Gadenne and his group, which includes some of the retirement industry's leading visionaries, last month laid out a statement of principles designed, as one trade publication put it, to "civilize the wild, wild world of retirement income projections."

At present, RIIA and others generally agree that no two online retirement calculators produce the same output, even when the input is the same.

In some cases, the retirement calculators use different underlying assumptions — one may use 3% for the long-term inflation rate while another uses 5%. In other cases, the calculators have limitations of one sort or another — one may use 1,000 Monte Carlo simulations and another may use 20,000.

"It's a little disconcerting that there are a number of tools that give different answers to the same input," said Richard Fullmer, a senior portfolio strategist at Russell Investment Group as well as the volunteer chair of RIIA's principles committee. "It doesn't feel right."

Given the confusion that could arise on the part of preretirees and retirees who use these calculators, RIIA wants developers of retirement income calculators, tools and illustrations to adhere to a set of standards.

RIIA doesn't necessarily want developers to build one calculator that is all things to all people. Rather, it wants developers to build calculators that are right for all people. "We are not trying to tell them how to build it or what to focus on," Fullmer said.

But if they were to focus on one thing and only one thing it would be "disclosure." Few, if any, calculators reveal how the engine under the hood works. Few, if any, calculators reveal what assumptions are being made and why.
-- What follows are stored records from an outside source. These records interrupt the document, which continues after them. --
Computed values

Task: estimate the HSE06+D3(BJ) result for ZrSnS2Se2 [Cm].
Answer: cell volume per atom 23.2 Å³ per atom

Task: estimate the r2SCAN+rVV10 result for monoclinic Sn3NbS2Se6 [P2/m] (under uniaxial strain of -1.5% in the [001] direction).
Answer: distance from sulfur to the furthest atom in its first coordination sphere 2.598 Å and average transverse strain 0.461 %

Q: What does DD-r2SCANH give for CaHfN2O8 [P-3]?
A: The computed energy gap is 6.86 eV.

Task: estimate the r²SCAN result for monoclinic CaSeO3 [P21/c] ((010) in-plane biaxial strain of +1.5%).
Answer: strain energy 1.935 meV atom⁻¹ and mean biaxial stress (tension positive) 1.720 GPa

Task: estimate the r²SCAN result for hexagonal Mg-Co-Sn compound Mg2CoSn [P63/mmc].
Answer: cell volume per atom 18.0 Å³ per atom

Task: estimate the LC-ωPBE result for alpha-SnS ((001) in-plane biaxial strain of -1.6%).
Answer: computed energy gap 5.28 eV
In the lab, unstrained SnS (orthorhombic layered, Pnma) shows a band gap of 1.15 eV (80 K, optical absorption).

Task: estimate the r²SCAN result for hexagonal Sc-Zr-Ni-Al compound ScZrNi4Al2 [P-6m2].
Answer: K0 143 GPa

Task: estimate the r²SCAN result for cubic Gd-Au-Pb compound GdAu2Pb [Fm-3m].
Answer: magnetic moment per atom 1.78 μB/atom

Q: What does SevenNet-l3i5 (machine-learned potential) give for tetragonal Ba-Pd-Sn compound BaPdSn3 [I4mm]?
A: The cell volume per atom is 28.1 Å³ per atom.

Q: What does PBEsol give for monoclinic ordered In0.2Ga0.8N [Cm]?
A: The cell volume per atom is 12.1 Å³ per atom.

Q: What does optB88-vdW give for hexagonal iron silicide (FeSi2) [P6/mmm]?
A: The magnetic moment per atom is 0.81 μB/atom.

Q: What does HSE06 give for monoclinic GeO2 [P21/c]?
A: The computed minimum direct energy gap is 5.423 eV.
Measurements on GeO2 (rutile, P42/mnm) find a band gap of 4.68 eV (10 K, optical absorption).

Q: What does PET-OMat-S (machine-learned potential) give for orthorhombic aluminum bismuth telluride (AlBiTe) [Cmc21] (remark: without LO-TO splitting)?
A: The highest Γ-point phonon frequency is 338 cm⁻¹.

Task: estimate the r²SCAN result for Pt8Cu [I4/mmm].
Answer: near-Fermi-level density of states (DOS, window half-width ≈ 0.2 eV) 1.137 states/eV per atom, shear modulus (VRH average) 79.28 GPa, E_VRH 216.0 GPa, C11 375.5 GPa, C12 184.7 GPa and C13 223.6 GPa

Task: estimate the r²SCAN result for MoReTe4 [P-6m2].
Answer: magnetic moment per atom 0.16 μB/atom

Q: What does PBEsol give for hexagonal manganese iridium germanide (Mn2Ir3Ge) [P63/mmc] (remark: not the ground state)?
A: The transverse acoustic velocity vT in polycrystalline form is 1.684 km/s and the Debye temperature from elastic constants is 230.0 K.

Task: estimate the PET-OMat-S (machine-learned potential) result for SrCaNI [R-3m].
Answer: shear modulus (VRH average) 26.84 GPa, E_VRH 67.21 GPa, C11 90.22 GPa, C12 32.27 GPa, C13 19.87 GPa and C33 83.60 GPa

Task: estimate the PBEsol result for hexagonal zirconium nickel silicide (ZrNiSi) [P63mc] (cell parameters taken from ZrPdSi).
Answer: near-Fermi-level density of states (DOS, window half-width ≈ 0.2 eV) 0.270 states/eV per atom

Task: estimate the SOGGA11 result for monoclinic Ta-W compound Ta4W5 [C2/m] (cell parameters taken from V4W5).
Answer: computed energy gap 0.00 eV

Q: What does r2SCAN+D3(BJ) give for triclinic C5H4N2O3S2 [P-1] (at 0.5 gigapascals)?
A: The ρ_calc is 2.018 g cm⁻³, the nearest-neighbor distance averaged over all atoms is 1.232 Å, the shortest S–neighbor distance in the first coordination shell is 1.732 Å, the distance from sulfur to the furthest atom in its first coordination sphere is 1.757 Å and the volumetric change is -2.599 %.

Task: estimate the PET-MAD-S 1.6 (machine-learned potential) result for orthorhombic zirconium vanadium tungsten nitride (ZrV2WN2) [Pmma].
Answer: cell volume per atom 11.8 Å³ per atom

Task: estimate the r²SCAN result for cubic Co-W compound CoW [Pm-3m] (remark: not the ground state; doubtful).
Answer: cell volume per atom 13.5 Å³ per atom

Task: estimate the SevenNet-0 (machine-learned potential) result for pyrite-type PbO2 (under uniaxial strain of +2% in the [111] direction).
Answer: strain energy 2.281 meV atom⁻¹ and uniaxial stress σ (positive in tension) 2.667 GPa

Task: estimate the HISS result for tetragonal Hf-Ga compound Hf3Ga2 [P4/mbm] ((001) in-plane biaxial strain of +1%).
Answer: cell volume per atom 19.2 Å³ per atom

Task: estimate the r²SCAN result for B6P2AsSb3 [P3m1].
Answer: cell volume per atom 15.2 Å³ per atom

Q: What does r2SCAN+rVV10+SOC give for Pt3ZnSb2 [Cmcm] (remark: doubtful: it includes the strain energy of another functional's geometry)?
A: The formation energy per atom is -0.40 eV/atom.

Q: What does HSE06 give for cubic cesium potassium yttrium bromide (Cs2KYBr6) [Fm-3m]?
A: The lattice constant a is 11.86 Å, the ρ_calc is 3.475 g cm⁻³, the nearest-neighbor distance averaged over all atoms is 3.099 Å, the shortest K–neighbor distance in the first coordination shell is 3.153 Å and the distance from potassium to the furthest atom in its first coordination sphere is 3.153 Å.

Task: estimate the LAK result for hexagonal gold bismuth oxide (AuBiO2) [P63/mmc] (remark: doubtful: it includes the strain energy of another functional's geometry).
Answer: formation energy per atom -0.91 eV/atom

Task: estimate the PET-MAD-S 1.6 (machine-learned potential) result for tetragonal Mg-Zr-Zn compound MgZrZn [P4/nmm] (remark: doubtful: it relaxed to a cell whose proportions differ from the given one's by over 8%).
Answer: C44 57.70 GPa, Poisson's ratio (Voigt–Reuss–Hill average) 0.284, vL (polycrystal) 4.589 km/s, transverse acoustic velocity vT in polycrystalline form 2.520 km/s and Debye temperature from elastic constants 309.9 K

Q: What does PBEsol give for triclinic AuKSe2O8 [P-1] (cell parameters taken from KAuS2O8)?
A: The nearest-neighbor distance averaged over all atoms is 1.786 Å and the mean distance between the selenium site and the 4 closest atoms is 1.679 Å.

Task: estimate the r2SCAN+D3(BJ) result for β-GaS [P63/mmc] (shear strain of +6.75% between the [11-20] and [1-100] directions).
Answer: hole conductivity effective mass (directional harmonic mean) 0.477 m_e, strain energy 13.91 meV atom⁻¹ and shear stress 3.081 GPa

Task: estimate the PBEsol result for MgZn5Se6 [R32].
Answer: strong-absorption edge at α = 10 × 10⁴ cm⁻¹ 2.388 eV, reflectivity at 589 nm 28.02 %, index of refraction at 589 nm 3.227, imaginary refractive index (589 nm) 0.256, index of refraction at 193 nm 1.925 and imaginary refractive index (193 nm) 2.033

And if they do disclose, it's hardly in language the average person could understand.

"The thing most in need of fixing is disclosure," said Fullmer. "Users need to know what the calculator is telling them and what it is not telling them."

It's one thing for a calculator to tell a preretiree to save more. It's a whole other matter when calculators start recommending that the preretiree invest more in stocks to reach their goals without revealing the risk that comes with the potentially higher return.

"If all you care about is maximizing the probability of success then you are looking only at half of the equation," Fullmer said. Besides giving the probability of success, the best-case calculators would also disclose the probability of failure. "If you increase the probability of it working, you also increase the magnitude of times it could fail."

RIIA's standards for retirement calculators:

Regardless of an individual's asset allocation and/or retirement spending, the future is inherently random and unpredictable. Probabilities and statistics are the natural language for explaining this randomness and uncertainty. Any retirement income projection illustration should disclose its assumptions such that readers can gauge its reasonableness for a particular purpose.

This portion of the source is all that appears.